- What the exercise asks -
Set down the data that follows, exactly and completely.

(Records supplied Opens)

Calculations on TiAl5TaMn2 (space group Cm) with PET-OMat-S (machine-learned potential) yield a cell volume per atom of 15 A^3/atom.
Calculations on FeGaAl (space group I4mm) (at a pressure of 6 GPa) with WC yield a cell volume per atom of 12 A^3/atom.
Calculations on Sc4BiS3 (space group I4/mmm) (+2% uniaxial strain along [110]) with DFT-PBEsol yield a cell volume per atom of 20 A^3/atom.
Calculations on La4GeSi3 (space group Pmm2) (biaxial ε∥ = -0.75%, (001) plane) with DFT-r2SCAN yield a cell volume per atom of 26 A^3/atom.
With DFT-PBEsol, we obtain for Al5N2Sb3 (space group Cm) a cell volume per atom of 19 A^3/atom.
With SevenNet-l3i5 (machine-learned potential), we obtain for KGaSnS4 (space group I-4) a cell volume per atom of 30 A^3/atom.
Calculations on WSe2 (space group P-6m2) with r2SCAN+D3(BJ) yield a cell volume per atom of 21 A^3/atom. Measurements on WSe2 (P63/mmc) find a volume of 20.15 Å³/atom (diffraction).
Calculations on chalcopyrite-type ZnSnSb2 (biaxial ε∥ = -2%, (110) plane) with DFT-PBEsol yield a cell volume per atom of 30 A^3/atom.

(Records supplied Closes)

- Solution for this problem -
Calculations on TiAl5TaMn2 (space group Cm) with PET-OMat-S (machine-learned potential) yield a cell volume per atom of 15 A^3/atom.
Calculations on FeGaAl (space group I4mm) (at a pressure of 6 GPa) with WC yield a cell volume per atom of 12 A^3/atom.
Calculations on Sc4BiS3 (space group I4/mmm) (+2% uniaxial strain along [110]) with DFT-PBEsol yield a cell volume per atom of 20 A^3/atom.
Calculations on La4GeSi3 (space group Pmm2) (biaxial ε∥ = -0.75%, (001) plane) with DFT-r2SCAN yield a cell volume per atom of 26 A^3/atom.
With DFT-PBEsol, we obtain for Al5N2Sb3 (space group Cm) a cell volume per atom of 19 A^3/atom.
With SevenNet-l3i5 (machine-learned potential), we obtain for KGaSnS4 (space group I-4) a cell volume per atom of 30 A^3/atom.
Calculations on WSe2 (space group P-6m2) with r2SCAN+D3(BJ) yield a cell volume per atom of 21 A^3/atom. Measurements on WSe2 (P63/mmc) find a volume of 20.15 Å³/atom (diffraction).
Calculations on chalcopyrite-type ZnSnSb2 (biaxial ε∥ = -2%, (110) plane) with DFT-PBEsol yield a cell volume per atom of 30 A^3/atom.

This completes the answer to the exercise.